Government policy since the 1965 White Paper on Education has been that expansion should be through the aided sector wherever possible, and, as a result of this, all new primary schools are operated by sponsors on a fully-aided basis. New primary schools continue to be constructed, despite the fall in the age-group, on account of the movement of population to the New Towns and other developing areas, and to meet Government's policy that no child should be required to travel more than 0.4 km to primary school. Consequently enrolment in aided schools has only fallen from 499,883 in 1971 to 484,567 in 1976. The teacher redundancy problem arising from this decline has hitherto been resolved by a Placement Service operated by the Education Department, which has, since its introduction in 1975, successfully placed all apparently redundant aided primary school teachers that required such assistance. With the reduction of the intake into full- time teacher training courses at the Colleges of Education from 874 in 1974 to 300 in 1977, it is not expected that there will be any significant problem of redundancy in future years, although naturally no guarantee can be given that the placement service will continue to achieve 100%
success.
3.
The main brunt of the fall in the primary school age-group has been borne by the Government sector, where no new schools have been built since 1965, and where enrolment has fallen from 70,785 in 1971 to 35,909 in 1976. Since 1971, the Education Department has recruited no additional certificated masters for these schools and has redeployed surplus staff to other parts of the Department, but clearly it was not possible to tolerate for ever the increasing wastage of public funds - at $30 million per annum -
currently estimated that is incurred by the continued employment of surplus staff in under-utilized schools.
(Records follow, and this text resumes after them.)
Estimates from a network trained on simulations for materials that may not exist (not first-principles results)

When the a-SiO$_2$/a-HfO$_2$ interface with Cs–Ca oxide interlayer (cation ratio 75:25) is calculated with ML-r2SCAN meta-GGA (remark: a learned potential made the glass; this method failed a lab check; the HfO2 is largely crystalline), the V$_t$ shift is -1.98 V.
When Al$_{0.67}$B$_{0.17}$Si$_{0.16}$O$_x$N$_y$ glass (N/(N+O) = 0.05) is calculated with ML-r2SCAN+rVV10 (remark: a learned potential made the glass), the Young's modulus of elasticity is 123 GPa.
We ran ML-r2SCAN meta-GGA on La2Y2MgZrAl2 (space group P21) and found that its estimated band-gap energy is 0.0 eV.
When LaPdAu (space group P2$_1$/m, monoclinic) is calculated with ML-r2SCAN meta-GGA, the bulk modulus B$_0$ is 87 GPa.
We ran ML-r2SCAN meta-GGA on Co$_{20}$Ni$_3$B$_6$ (space group Fm$\bar{3}$m, cubic) and found that its formation energy per atom is -0.1 eV per atom.
We ran ML-r2SCAN+rVV10 on Cs$_2$AuFe$_2$In$_4$ (space group I4/mmm, tetragonal) and found that its shear modulus is 13 GPa.
When Au$_2$RuO$_5$ (space group Pmma, orthorhombic) is calculated with ML-r2SCAN meta-GGA, the bulk modulus B$_0$ is 73 GPa.
When AlRuIn$_3$ (space group P2$_1$/c, monoclinic) is calculated with ML-r2SCAN meta-GGA, the estimated band-gap energy is 0.0 eV.
When the Pd$_5$B$_2$/GaN (10$\bar{1}$0) metal-semiconductor junction is calculated with ML-r2SCAN meta-GGA, the interfacial energy γ is 1.3 J m⁻².
When amorphous Sb89Al11 oxynitride with 18% N is calculated with ML-r2SCAN with HSE06's shift (remark: a learned potential made the glass; this method failed a lab check), the estimated Tauc gap energy E$_T$ is 3.2 eV.
When KBa$_3$ (space group I4/m, tetragonal) is calculated with ML-r2SCAN meta-GGA, the bulk modulus B$_0$ is 8 GPa.
When HfPd9Al2 (space group P4/mmm) is calculated with ML-r2SCAN meta-GGA, the shear modulus is 64 GPa.
When RbAlSb$_4$W$_2$O$_{18}$ (space group Fm$\bar{3}$m, cubic) is calculated with ML-r2SCAN meta-GGA, the hole effective mass m$_h$* is 2.9 mₑ.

After consultation with the Board of Education concerning the recommendation of the Special Comission on Certificated Masters in 1973 that Government primary schools be dis- established, the Director of Education proposed that a Government primary school sector should be retained so long as there was a public demand for it, and that teachers surplus to operational requirements should be given the choice of redeployment to other jobs within the Education Department or in other departments, or of early retirement in the public interest. This proposal was approved by the Governor-in- Council and announced publicly on July 6th 1977.